We were headed to our next destination, an Agriturismo located to put us near Erice and move us toward Palermo where we would end our trip. On the way, we had time for more temples, this time Selinunte which was a great choice for a relatively busy day’s travel. Walking in Selinunte from site to site is pleasant, and there were very few people present on the site this day. There is a little train which will take you to the temple and then pick up every 30 minutes to move you on the amphitheater. Some of us chose this means of exploration and others the self-guided walk. While there have been complaints that the reconstruction here has been a little too “Disneyfied” we found it an evocative and enchanting site and were so happy to have had the opportunity to visit it.

We stopped for lunch in Selinunte, which was largely “closed” as the season had not yet opened but we had the good fortune to pop into the Hotel Admeto, where the restaurant wasn’t opened but the hospitable hosts decided that, for 10 of us, if we were flexible lunch could be made. Fish, salad and wine was offered and readily agreed to by the group. Imagine our delighted surprise when fish turned out to be platters of bream, tuna, shrimp, sardines, grilled to perfection, served with big platters of salad and good local wines, as usual. For €15 a piece we were not only well and kindly fed, but felt truly grateful to the kind staff who agreed to take us on. This experience felt so typically Sicilian: welcoming, abundant, and always more rather than less of what you expect.

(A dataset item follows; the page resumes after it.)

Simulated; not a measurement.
{"formula": "BaMg5Si3", "space_group": "Cmcm", "property": "lattice thermal conductivity", "of": {"temperature_K": 600}, "method": {"name": "the phonons' Boltzmann equation with three-phonon, four-phonon and isotope scattering but none by electrons, and wave-like tunnelling between branches, on forces from r²SCAN", "program": "The DFT code, phono3py 4.13 and FourPhonon 1.3, with our own scripts for the force constants", "known_error": "In our test of r²SCAN near 300 K on 7 crystals with such strongly damped phonons, it was typically a factor of 1.4 from the measured value, and mostly too low. None of those was a metal or a magnet, or held hydrogen."}, "notes": ["The crystal is taken as perfectly ordered, and any mixing of its elements on one kind of site, as in a solid solution, would usually lower the conductivity, and greatly if their masses differ widely.", "The conductivity is a mean over directions, for the perfect lattice as it is at 0 K, whether or not that survives to this temperature.", "The force constants were fitted to the forces in 78 randomly displaced supercells, without the long-range forces of Born charges, which need a gap.", "In r²SCAN the crystal has no gap, or one of under 0.1 eV. Heat that electrons carry, which is most of a good metal's, is left out, and so is their scattering of phonons. In our test, InAs, InSb and black phosphorus, whose calculated gaps are under 0.1 eV, came within 13% of their measured conductivities. Cu, TiC and θ-TaN came within 15% of the lattice's part in published calculations that have that scattering, but W was 4 times as high. Al was about 2 to 3.5 times as high as published even without it. TiN, HfN, TaC and NbC, which were checked for their high values, were 4 to 9 times as high as published lattice parts.", "The strongest bonds set the cubic forces' share, which says little of a loosely held atom.", "The carriers' medians are weighted by the heat that each mode carries, and that of the free path needn't be the product of the other two. These medians follow whichever modes still carry the heat, so more scattering can raise them.", "Branches are counted from the lowest at each wavevector.", "The phonons' mesh has 390 wavevectors, and a listed mode's share of the heat is that of all its equivalent wavevectors together. The modes nearest Γ also stand for the longer waves that the mesh misses, so their shares, and those of the lowest frequencies, depend on the mesh.", "Tunnelling between branches is in the conductivity, and is left out of the shares of the heat and of the medians.", "The heat capacity and the diffusivity too are the vibrations' alone.", "The supercells' electrons are smeared by 0.2 eV, which weakens any anomaly that comes from the Fermi surface.", "Wavevectors q are in the reciprocal axes of the conventional cell."], "caution": "Some of these results are doubtful; see the notes after them.", "values": {"conductivity_W_per_m_K": 1.1, "conductivity_by_axis_W_per_m_K": {"a": 1.3, "b": 0.93, "c": 1.0}, "isotopically_pure_conductivity_W_per_m_K": 1.1, "conductivity_in_100_nm_grains_W_per_m_K": 1.0, "conductivity_by_axis_within_one_100_nm_grain_W_per_m_K": {"a": 1.2, "b": 0.89, "c": 0.9}, "frequency_below_which_heat_is_carried_in_100_nm_grains_cm-1": {"50%": 71, "90%": 245}, "percent_of_heat_by_the_lowest_three_branches_in_100_nm_grains": 40, "lattice_thermal_diffusivity_mm2_per_s": 0.62, "isochoric_heat_capacity_MJ_per_m3_K": 1.75, "heat_carriers": {"median_free_path_nm": 4.4, "median_speed_km_per_s": 2.6, "median_lifetime_ps": 2.6, "percent_of_heat_capacity_that_carries_half_the_heat": 1.1}, "frequency_below_which_heat_is_carried_cm-1": {"50%": 58, "90%": 232}, "percent_of_heat_by_frequency_cm-1": {"0 to 50": 45, "50 to 100": 20, "100 to 150": 14, "150 to 200": 8, "200 to 250": 5, "250 to 300": 4, "over 300": 4}, "percent_of_heat_by_branch": {"1": 17, "2": 16, "3": 14, "4": 5, "5": 4, "6": 2, "7 to 54": 43}, "modes_that_carry_the_most_heat": [{"branch": 3, "at": "q = (0, 0, 1/5)", "equivalent_wavevectors": 2, "frequency_cm-1": 27, "speed_km_per_s": 5.2, "lifetime_ps": 18, "percent_of_heat": 5.1}, {"branch": 3, "at": "q = (1/13, 0, 0)", "equivalent_wavevectors": 2, "frequency_cm-1": 34, "speed_km_per_s": 5.1, "lifetime_ps": 7.9, "percent_of_heat": 2.7}, {"branch": 2, "at": "q = (0, 0, 1/5)", "equivalent_wavevectors": 2, "frequency_cm-1": 22, "speed_km_per_s": 4.1, "lifetime_ps": 13, "percent_of_heat": 2.3}, {"branch": 2, "at": "q = (1/13, 0, 0)", "equivalent_wavevectors": 2, "frequency_cm-1": 24, "speed_km_per_s": 4.0, "lifetime_ps": 10, "percent_of_heat": 2.1}, {"branch": 1, "at": "q = (0, 1/3, 1/5)", "equivalent_wavevectors": 4, "frequency_cm-1": 29, "speed_km_per_s": 3.2, "lifetime_ps": 7.0, "percent_of_heat": 2.0}, {"branch": 1, "at": "q = (1/13, 0, 0)", "equivalent_wavevectors": 2, "frequency_cm-1": 16, "speed_km_per_s": 2.7, "lifetime_ps": 21, "percent_of_heat": 2.0}, {"branch": 3, "at": "q = (1/13, 0, 1/5)", "equivalent_wavevectors": 4, "frequency_cm-1": 46, "speed_km_per_s": 4.3, "lifetime_ps": 4.9, "percent_of_heat": 2.0}, {"branch": 1, "at": "q = (1/13, 1/3, 1/5)", "equivalent_wavevectors": 8, "frequency_cm-1": 32, "speed_km_per_s": 2.6, "lifetime_ps": 6.1, "percent_of_heat": 2.0}], "heat_capacity_weighted_anharmonic_linewidth_percent_of_frequency": 7.3, "cubic_forces_at_classical_thermal_displacements_percent_of_harmonic": 28, "four_phonon_percent_of_heat_carrying_phonons_scattering": 14, "tunnelling_percent_of_conductivity": 40}, "structure": {"cell": {"a": 4.404, "b": 14.418, "c": 13.126}, "sites": [["Ba", "4c", 0, 0.1613, 0.25], ["Mg", "4a", 0, 0, 0], ["Mg", "8f", 0, 0.1935, 0.563], ["Mg", "8f", 0, 0.4495, 0.1413], ["Si", "4c", 0, 0.9, 0.25], ["Si", "8f", 0, 0.3775, 0.549]], "relaxed_in": "r²SCAN", "starting_structure": "a calculated one from the Alexandria database"}, "ground_state": {"method": "r²SCAN", "program": "dft", "energy_above_hull_meV_per_atom": 37, "magnetic_order": "none"}, "notes_on_the_results": {"notes": ["The conductivity would be 12% higher without four-phonon scattering, and unchanged in the relaxation-time approximation.", "Our own correction for the longest sound waves, which phono3py's mesh samples poorly, gives 7% of the conductivity.", "The grains' walls are taken to scatter every phonon. The conductivity in grains includes 0.44 W/(m K) of tunnelling, which was calculated again with the walls' scattering added to the modes' widths. The values by axis within one grain include tunnelling.", "Tunnelling isn't calculated again for the mean values without four-phonon scattering and with one isotope of each element, but is held at 0.44 W/(m K).", "By the fitted force constants, the lowest optical mode at Γ is 51 cm⁻¹, moving the atoms mostly along b, with 99% of its kinetic energy on Ba; and the lowest mode of the waves that double the cell, at q = (0, 0, 1/2), is 39 cm⁻¹, moving the atoms mostly along b, with 67% of its kinetic energy on Ba, 21% on Mg and 12% on Si. Under 40 cm⁻¹ the fit can be off by tens of cm⁻¹, and can hide a weak instability. A mode can be low because its atoms are heavy, so these shares needn't show which atom is held most loosely.", "At 600 K its phonons are strongly damped. Heat then also shifts their frequencies, which is left out, and can change the value by a third or more.", "A separate calculation of its harmonic spectrum, by frozen waves, found no imaginary mode at its own wavevectors.", "The remaining notes are on the crystal's structure and ground state.", "The ground state's bands, in r²SCAN, touch or overlap only slightly, and that functional can close a real gap."]}, "run_times": {"this_property": ["Drawing of randomly displaced supercells: 2 s on 4 vCPUs (AMD EPYC).", "r²SCAN single point, 82 runs: from 12 s (54 atoms, 18 k-points) to 71 s (90 atoms, 16 k-points) on 16 vCPUs, summing to 44 min.", "phono3py and FourPhonon, phonon Boltzmann transport with three-phonon scattering and randomly sampled four-phonon processes, after a fit of force constants to given forces (18 atoms, 390 three-phonon q-points): 4.4 min on 16 vCPUs (AMD EPYC).", "Together these used 13 vCPU-hours."]}}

We had little difficulty finding Baglio Fontana in spite of its location in a small hilltop town and it is a gorgeous destination, with flowers everywhere in early June, a beautiful courtyard and pool, and lovely old furnishings within. We had booked for dinner for that night, having heard good things about the restaurant and were a little disappointed to find that we were something of an afterthought: there was a large cooking class here this day and the small staff were fully engaged in this enterprise. This made our check-in rather more perfunctory than we expect in such a small and typically warm place as an Agriturismo and our dinner, while good, was clearly what had been on the agenda for the cooking class and not in the least personal to us. This is a reminder that when you stay in small places and it is still somewhat off-season, do not be surprised to find them under-staffed. In the end, we found the place generally pleasing and managed with the level of service however lean it was. I think it could shine, in fact, but it did not quite manage to do that on this occasion.

Our next day in Erice made everything worthwhile. In spite of the inevitable “up hill” walking, a slow pace will allow you to see much of this gorgeous hill-town with churches, castles, views, and very little spoiled by modern invasion. We spent the day absorbing the sights and had an extremely pleasant lunch at Monte San Juliano next door to one of the most famous pastry shops in Sicily, Maria Grammatico. This was our last stop as we stocked up for a picnic dinner and, as with just about all our food stops in Sicily, this one outdid itself for our celiac friend as they have an entire shelf of gluten-free delights to go with their decidedly not gluten-free pastries and marzipan.

We ended our day at the Baglio Fontana pool with an impromptu picnic that we enjoyed, as usual, as much as any fancier dinner.